**Instructions for the task**
Use the "Currently Reading" text to answer these questions.
1. In which state is Ethan's father living in a primitive A-frame house?
2. What name does Lisa eventually take in The Girl With No Name?
3. What slogan does the text give for TED?

[[ Extracted text open ]]

Get updates sent to you for free by RSS, or by email:


Currently Reading

– – – – – – – – – – – – – – – – – – – – – –

Just finished Leaving Blythe River: A Novel by Catherine Ryan Hyde. Almost a page turner. When one uses the phrase “coming of age,” it usually means (I think) love and loss/boyfriend/girlfriend, and in this case it’s somewhat that way. When Ethan, a 17-year old boy and his mother come home unexpectedly to find dad and his young secretary in a compromising position, all hell breaks loose. Separation happens instantly and just as his father moves out, his mother has to go take care of her aging mother. Ethan’s too young to be left in the NYC apartment alone, so Mom sends son to the father who is escaping from the world in Wyoming, living in a primitive A-frame house, and continuing his daily 20+ mile running journeys. Ethan and his father are barely speaking. They live in the middle of nowhere. Ethan feels betrayed by his father in every possible way, and somewhat by his mother for forcing him to live with his father for a temporary period. Then his father doesn’t return one day from his run. The authorities do a cursory search, but they are under the impression the dad wants to “get lost” on purpose. Ethan, although he thinks he doesn’t care, really does. What happens next is best left to you reading this book. Very interesting people (kind of loners) enter the picture and off they go to search. So worth reading.

The Girl With No Name by Diney Costelhoe. What a good book. Perhaps you’ve read before about the huge numbers of German refugee children who were sent to England before Hitler closed down any exits. This is a novel about one particular young girl, who is devastated when her mother puts her on one of the boats. She ends up in London, in an orphanage kind of place, and is eventually placed with a childless couple. She speaks no English. They speak no German, but they manage soon enough. Lisa (who eventually becomes Charlotte) is so homesick. She’s bullied at school, because most people and children don’t want any Germans there. A boy steps up to protect her, and as she grows up, she’s attracted to him. She shouldn’t be – he’s also German and from her own home town. He’s not a good match for her. You live with her through the blitz during all those war years and during one attack, she’s badly injured and loses her memory (and no ID on her). Through a series of mishaps she ends up in a village far from London, with a spinster woman who does eventually come to love her very much – they name her Charlotte and Charlotte she becomes. She goes to school there, still longing, though, for her mother and brother and her London foster family too. Then when she’s 16 she returns to London to help at the orphanage where she was originally placed and tries to find her foster parents. The story goes on from there, with the boy/man who “wants” her, the bad boy, and a good boy/man she befriends in the village in the country. Eventually she regains her memory. SUCH a good read.

The Girl with Seven Names by Hyanseo Lee. If you, like me, know little about North Korea and how it came to be what it is today, you’ve got to read this book. It’s a memoir written by a young woman who escaped from North Korea about 9 years ago. Her journey – and I mean JOURNEY – is harrowing, frightening, amazing, heart-rendering all at the same time. She chronicles the lives of the Kims (Kim Il-Sung, Kim Jong-Il to current Kim Jong Un), shares the strict propaganda that surrounds every North Korean citizen, the poverty and hunger, as well as the underground black market for food and goods. It took her awhile to get from North Korea, to China and eventually to South Korea, where she currently lives. She’s well educated and speaks English quite well. She was invited to be a speaker at a TED talk – you know about those, right? TED (Technology, Entertainment, Design) is a media organization which posts talks online for free distribution, under the slogan “ideas worth spreading.” I listen to them as  podcasts now and then. Always very educational, if sometimes over my head when it gets very technical. She works diligently for human rights now, doing her best to help other North Koreans escape. You owe it to yourself to read this book.

[[ Extracted text closed ]]
[[ Dataset records open ]]

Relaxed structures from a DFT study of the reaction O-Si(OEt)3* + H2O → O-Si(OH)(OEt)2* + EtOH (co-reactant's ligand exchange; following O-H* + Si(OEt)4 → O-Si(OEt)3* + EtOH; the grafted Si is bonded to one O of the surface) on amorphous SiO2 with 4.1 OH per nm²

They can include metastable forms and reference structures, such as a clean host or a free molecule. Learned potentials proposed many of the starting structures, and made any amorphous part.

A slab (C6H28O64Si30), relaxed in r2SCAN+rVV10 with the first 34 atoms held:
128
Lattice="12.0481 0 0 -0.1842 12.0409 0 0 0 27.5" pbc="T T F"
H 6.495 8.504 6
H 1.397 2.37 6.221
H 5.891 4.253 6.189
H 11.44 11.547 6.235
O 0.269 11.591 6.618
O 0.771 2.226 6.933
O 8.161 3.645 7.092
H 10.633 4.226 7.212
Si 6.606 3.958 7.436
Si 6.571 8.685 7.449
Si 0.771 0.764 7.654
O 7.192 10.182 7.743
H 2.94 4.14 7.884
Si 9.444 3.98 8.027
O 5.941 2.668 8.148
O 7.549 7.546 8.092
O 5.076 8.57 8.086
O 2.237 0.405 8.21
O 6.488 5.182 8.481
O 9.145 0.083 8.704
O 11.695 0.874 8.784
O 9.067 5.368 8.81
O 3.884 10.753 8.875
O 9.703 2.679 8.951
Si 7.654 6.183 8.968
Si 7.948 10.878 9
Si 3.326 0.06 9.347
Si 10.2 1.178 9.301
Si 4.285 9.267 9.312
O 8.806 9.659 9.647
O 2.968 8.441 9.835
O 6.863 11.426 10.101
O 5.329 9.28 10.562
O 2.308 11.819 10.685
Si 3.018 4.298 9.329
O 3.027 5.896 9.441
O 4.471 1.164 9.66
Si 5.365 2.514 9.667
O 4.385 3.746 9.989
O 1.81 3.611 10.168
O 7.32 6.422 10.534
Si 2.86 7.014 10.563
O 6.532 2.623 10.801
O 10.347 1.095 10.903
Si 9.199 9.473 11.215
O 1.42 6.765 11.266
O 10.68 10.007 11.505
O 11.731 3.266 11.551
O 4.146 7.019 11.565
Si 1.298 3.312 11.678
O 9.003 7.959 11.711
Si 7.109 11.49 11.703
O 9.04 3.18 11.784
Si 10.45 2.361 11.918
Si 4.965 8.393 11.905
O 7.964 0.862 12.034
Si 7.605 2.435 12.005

[[ Dataset records closed ]]
[[ Dataset records open ]]

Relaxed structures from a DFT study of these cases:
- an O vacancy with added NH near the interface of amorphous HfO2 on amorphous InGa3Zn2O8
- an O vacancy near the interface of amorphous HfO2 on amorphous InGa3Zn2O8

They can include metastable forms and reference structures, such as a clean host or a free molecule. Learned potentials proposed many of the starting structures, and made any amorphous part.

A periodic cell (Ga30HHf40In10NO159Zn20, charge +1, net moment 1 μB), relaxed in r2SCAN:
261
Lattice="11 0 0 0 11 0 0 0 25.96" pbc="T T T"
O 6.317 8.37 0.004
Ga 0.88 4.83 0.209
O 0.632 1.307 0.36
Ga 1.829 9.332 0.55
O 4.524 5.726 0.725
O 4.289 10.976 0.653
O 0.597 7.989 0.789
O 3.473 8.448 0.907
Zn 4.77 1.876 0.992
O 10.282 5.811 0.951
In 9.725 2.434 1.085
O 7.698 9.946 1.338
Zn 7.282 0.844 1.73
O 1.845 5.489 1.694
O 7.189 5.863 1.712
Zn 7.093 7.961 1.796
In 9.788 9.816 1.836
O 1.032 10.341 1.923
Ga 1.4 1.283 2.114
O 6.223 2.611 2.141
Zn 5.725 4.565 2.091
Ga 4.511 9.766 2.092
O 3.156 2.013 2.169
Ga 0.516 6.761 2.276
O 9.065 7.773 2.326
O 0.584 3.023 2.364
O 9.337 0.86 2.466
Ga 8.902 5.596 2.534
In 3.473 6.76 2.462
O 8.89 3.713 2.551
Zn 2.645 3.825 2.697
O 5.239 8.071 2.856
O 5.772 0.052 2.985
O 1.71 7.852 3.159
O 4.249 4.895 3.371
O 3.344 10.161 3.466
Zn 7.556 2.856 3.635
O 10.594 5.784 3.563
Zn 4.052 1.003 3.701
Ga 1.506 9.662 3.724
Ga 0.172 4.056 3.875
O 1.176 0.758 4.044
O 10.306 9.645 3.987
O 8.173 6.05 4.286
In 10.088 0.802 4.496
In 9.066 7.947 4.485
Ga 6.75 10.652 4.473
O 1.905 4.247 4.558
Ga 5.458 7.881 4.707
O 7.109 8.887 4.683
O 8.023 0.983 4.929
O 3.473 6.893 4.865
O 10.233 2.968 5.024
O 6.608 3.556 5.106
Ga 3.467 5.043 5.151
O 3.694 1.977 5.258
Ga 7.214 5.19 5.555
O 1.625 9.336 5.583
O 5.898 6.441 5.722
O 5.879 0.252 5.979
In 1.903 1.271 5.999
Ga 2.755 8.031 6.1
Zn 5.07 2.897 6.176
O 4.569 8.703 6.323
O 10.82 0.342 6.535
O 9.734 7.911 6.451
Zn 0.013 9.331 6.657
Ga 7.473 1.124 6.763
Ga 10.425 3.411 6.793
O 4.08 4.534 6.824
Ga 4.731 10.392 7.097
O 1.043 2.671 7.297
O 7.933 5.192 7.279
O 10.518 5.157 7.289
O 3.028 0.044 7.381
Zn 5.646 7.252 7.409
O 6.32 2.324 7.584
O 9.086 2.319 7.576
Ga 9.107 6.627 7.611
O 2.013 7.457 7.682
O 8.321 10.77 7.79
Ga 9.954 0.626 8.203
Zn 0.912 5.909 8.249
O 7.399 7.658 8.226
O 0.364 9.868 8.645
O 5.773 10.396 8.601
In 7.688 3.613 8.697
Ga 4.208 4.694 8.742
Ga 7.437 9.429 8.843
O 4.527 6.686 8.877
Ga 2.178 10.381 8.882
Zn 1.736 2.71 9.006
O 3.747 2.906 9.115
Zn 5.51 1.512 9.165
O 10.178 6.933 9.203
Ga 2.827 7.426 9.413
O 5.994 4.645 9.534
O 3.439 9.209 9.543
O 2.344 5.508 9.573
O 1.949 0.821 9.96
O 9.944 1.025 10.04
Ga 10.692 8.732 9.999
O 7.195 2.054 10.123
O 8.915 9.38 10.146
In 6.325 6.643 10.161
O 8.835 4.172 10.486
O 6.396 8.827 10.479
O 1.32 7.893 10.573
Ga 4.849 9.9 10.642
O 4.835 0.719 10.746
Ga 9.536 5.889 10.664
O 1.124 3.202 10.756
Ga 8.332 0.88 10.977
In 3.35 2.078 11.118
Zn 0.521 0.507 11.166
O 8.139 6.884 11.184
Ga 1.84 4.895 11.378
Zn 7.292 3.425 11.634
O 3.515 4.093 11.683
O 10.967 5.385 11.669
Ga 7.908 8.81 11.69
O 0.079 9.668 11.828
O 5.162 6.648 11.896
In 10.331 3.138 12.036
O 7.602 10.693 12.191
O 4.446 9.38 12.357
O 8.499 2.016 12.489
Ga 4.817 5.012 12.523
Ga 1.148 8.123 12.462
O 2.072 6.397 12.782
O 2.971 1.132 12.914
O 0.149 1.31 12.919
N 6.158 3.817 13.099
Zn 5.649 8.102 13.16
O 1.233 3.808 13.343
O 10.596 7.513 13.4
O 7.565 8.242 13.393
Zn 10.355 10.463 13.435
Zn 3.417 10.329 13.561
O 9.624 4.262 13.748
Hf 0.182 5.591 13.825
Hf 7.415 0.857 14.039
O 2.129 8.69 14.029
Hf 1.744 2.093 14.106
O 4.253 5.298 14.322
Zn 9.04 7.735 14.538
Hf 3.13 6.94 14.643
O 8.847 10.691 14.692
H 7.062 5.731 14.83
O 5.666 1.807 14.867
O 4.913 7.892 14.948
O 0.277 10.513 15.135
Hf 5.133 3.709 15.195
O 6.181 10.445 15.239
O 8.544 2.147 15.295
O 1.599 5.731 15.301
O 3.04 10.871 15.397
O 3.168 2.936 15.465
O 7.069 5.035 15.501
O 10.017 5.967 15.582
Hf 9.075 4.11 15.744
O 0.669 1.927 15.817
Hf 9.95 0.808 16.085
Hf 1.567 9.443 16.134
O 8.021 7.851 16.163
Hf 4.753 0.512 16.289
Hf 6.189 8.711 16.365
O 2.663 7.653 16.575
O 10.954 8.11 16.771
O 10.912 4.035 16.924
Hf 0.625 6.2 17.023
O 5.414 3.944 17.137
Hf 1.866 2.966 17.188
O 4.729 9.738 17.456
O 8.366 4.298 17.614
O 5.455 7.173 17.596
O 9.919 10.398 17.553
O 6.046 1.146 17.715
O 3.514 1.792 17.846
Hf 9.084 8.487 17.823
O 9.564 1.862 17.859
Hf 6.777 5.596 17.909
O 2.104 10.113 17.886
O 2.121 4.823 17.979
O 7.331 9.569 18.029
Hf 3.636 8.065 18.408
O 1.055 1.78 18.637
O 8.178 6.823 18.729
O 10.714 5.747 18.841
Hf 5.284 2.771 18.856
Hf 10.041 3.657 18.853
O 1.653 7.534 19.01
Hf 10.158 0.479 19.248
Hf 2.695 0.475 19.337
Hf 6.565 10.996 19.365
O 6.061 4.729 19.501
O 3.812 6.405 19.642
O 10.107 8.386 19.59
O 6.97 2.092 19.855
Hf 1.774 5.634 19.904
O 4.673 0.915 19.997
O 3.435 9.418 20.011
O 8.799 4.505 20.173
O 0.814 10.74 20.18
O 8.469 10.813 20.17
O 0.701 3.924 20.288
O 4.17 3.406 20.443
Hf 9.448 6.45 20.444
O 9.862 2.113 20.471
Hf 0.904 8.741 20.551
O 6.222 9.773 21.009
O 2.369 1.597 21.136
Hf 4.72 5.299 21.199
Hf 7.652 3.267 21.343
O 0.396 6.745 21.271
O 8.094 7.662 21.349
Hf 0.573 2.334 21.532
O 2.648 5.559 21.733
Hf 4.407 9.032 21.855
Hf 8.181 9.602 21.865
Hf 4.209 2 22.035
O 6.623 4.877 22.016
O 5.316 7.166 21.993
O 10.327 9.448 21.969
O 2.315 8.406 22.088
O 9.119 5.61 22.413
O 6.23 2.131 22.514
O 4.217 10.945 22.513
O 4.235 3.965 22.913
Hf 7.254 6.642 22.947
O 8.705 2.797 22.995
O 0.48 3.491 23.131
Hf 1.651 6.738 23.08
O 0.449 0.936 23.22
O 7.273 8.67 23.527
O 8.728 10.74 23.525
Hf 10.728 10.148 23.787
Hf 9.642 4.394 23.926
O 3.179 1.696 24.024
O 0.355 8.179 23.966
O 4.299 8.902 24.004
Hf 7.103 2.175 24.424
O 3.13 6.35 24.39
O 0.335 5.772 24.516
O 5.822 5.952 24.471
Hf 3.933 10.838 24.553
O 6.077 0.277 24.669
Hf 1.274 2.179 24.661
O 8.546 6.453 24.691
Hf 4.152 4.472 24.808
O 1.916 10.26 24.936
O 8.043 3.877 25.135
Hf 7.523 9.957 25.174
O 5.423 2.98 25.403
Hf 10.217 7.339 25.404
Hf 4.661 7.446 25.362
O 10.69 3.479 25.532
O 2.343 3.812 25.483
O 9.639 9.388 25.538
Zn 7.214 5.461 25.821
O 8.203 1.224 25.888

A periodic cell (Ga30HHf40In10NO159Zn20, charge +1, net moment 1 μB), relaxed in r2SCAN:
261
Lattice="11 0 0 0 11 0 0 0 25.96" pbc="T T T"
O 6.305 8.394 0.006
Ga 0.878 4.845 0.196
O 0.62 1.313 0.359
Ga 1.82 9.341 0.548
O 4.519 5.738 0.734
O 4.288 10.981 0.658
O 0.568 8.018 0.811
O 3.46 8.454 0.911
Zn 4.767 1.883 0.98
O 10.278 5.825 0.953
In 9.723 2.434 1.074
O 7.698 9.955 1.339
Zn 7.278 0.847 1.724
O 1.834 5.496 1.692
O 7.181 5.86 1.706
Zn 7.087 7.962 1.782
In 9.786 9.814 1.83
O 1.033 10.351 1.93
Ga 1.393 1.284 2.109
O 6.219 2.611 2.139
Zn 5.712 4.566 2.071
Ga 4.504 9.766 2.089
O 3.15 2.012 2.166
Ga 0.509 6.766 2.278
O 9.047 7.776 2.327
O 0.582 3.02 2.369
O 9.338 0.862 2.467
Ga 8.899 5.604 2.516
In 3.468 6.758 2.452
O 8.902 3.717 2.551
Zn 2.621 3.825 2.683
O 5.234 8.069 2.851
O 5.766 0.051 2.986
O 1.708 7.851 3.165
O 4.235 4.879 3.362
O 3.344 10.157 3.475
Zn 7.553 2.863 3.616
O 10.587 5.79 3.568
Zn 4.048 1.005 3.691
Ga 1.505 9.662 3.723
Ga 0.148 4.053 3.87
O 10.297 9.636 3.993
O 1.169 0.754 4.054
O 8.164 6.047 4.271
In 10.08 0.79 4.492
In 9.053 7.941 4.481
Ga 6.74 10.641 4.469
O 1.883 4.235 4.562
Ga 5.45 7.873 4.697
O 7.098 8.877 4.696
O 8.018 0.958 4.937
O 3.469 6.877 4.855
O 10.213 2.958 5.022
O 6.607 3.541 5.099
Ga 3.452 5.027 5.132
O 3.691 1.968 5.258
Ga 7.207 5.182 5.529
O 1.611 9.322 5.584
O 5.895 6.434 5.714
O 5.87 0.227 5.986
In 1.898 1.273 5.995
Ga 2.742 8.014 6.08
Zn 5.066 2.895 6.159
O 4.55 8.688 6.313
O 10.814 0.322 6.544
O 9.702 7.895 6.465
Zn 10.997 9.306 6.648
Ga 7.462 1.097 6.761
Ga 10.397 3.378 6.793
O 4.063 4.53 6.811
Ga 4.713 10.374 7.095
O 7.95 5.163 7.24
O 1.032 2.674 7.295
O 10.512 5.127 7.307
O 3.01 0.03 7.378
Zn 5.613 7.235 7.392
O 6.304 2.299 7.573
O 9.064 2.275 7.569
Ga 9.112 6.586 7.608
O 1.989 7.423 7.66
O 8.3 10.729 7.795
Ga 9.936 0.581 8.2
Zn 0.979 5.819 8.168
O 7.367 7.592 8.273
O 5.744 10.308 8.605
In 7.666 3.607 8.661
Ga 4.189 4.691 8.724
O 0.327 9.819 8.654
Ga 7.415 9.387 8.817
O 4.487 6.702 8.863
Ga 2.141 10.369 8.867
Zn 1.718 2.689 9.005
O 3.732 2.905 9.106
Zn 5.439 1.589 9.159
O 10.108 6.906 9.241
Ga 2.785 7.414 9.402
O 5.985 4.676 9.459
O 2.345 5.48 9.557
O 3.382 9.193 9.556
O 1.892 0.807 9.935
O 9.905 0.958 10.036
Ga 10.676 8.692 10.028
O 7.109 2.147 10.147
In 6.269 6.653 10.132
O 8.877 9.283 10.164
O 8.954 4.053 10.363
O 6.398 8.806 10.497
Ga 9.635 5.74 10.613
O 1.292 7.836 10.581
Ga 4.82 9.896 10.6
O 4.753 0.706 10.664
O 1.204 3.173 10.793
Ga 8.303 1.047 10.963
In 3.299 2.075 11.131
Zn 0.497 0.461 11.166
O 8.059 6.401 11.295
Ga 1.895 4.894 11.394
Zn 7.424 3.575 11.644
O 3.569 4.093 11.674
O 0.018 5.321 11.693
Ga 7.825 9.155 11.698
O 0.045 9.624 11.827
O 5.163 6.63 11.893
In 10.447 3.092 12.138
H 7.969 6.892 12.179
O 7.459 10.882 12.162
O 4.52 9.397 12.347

[[ Dataset records closed ]]
[[ Dataset records open ]]

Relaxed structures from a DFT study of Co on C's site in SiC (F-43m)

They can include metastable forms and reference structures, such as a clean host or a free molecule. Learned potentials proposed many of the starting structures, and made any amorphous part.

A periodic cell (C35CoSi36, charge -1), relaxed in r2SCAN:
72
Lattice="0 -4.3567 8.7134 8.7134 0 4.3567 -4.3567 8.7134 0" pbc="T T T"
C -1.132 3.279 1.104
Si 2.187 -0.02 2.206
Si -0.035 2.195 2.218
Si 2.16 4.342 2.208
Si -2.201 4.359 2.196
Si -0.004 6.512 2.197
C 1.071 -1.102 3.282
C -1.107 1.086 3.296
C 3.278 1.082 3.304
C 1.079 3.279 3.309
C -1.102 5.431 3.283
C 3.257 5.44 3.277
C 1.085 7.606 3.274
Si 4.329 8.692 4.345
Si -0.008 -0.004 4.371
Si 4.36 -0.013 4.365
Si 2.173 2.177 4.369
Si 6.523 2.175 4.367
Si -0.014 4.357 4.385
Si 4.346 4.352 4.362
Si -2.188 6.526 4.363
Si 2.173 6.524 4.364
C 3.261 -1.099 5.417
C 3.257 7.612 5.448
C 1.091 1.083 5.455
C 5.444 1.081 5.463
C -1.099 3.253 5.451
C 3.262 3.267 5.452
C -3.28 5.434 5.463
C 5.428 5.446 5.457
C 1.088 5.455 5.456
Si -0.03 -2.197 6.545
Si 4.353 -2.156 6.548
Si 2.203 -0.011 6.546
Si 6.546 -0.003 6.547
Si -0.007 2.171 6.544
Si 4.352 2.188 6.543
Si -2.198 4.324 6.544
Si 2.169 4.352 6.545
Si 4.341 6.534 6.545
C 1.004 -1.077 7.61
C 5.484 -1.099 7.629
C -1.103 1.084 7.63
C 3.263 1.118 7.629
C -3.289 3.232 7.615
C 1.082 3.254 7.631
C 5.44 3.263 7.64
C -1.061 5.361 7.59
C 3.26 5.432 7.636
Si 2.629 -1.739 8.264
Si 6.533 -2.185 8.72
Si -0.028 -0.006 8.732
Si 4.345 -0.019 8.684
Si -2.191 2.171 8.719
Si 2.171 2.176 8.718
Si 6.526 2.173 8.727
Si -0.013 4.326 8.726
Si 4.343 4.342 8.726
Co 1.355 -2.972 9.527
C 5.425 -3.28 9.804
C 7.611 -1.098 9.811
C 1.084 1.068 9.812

[[ Dataset records closed ]]

**Solution to the problem**
1. Wyoming
2. Charlotte
3. "ideas worth spreading"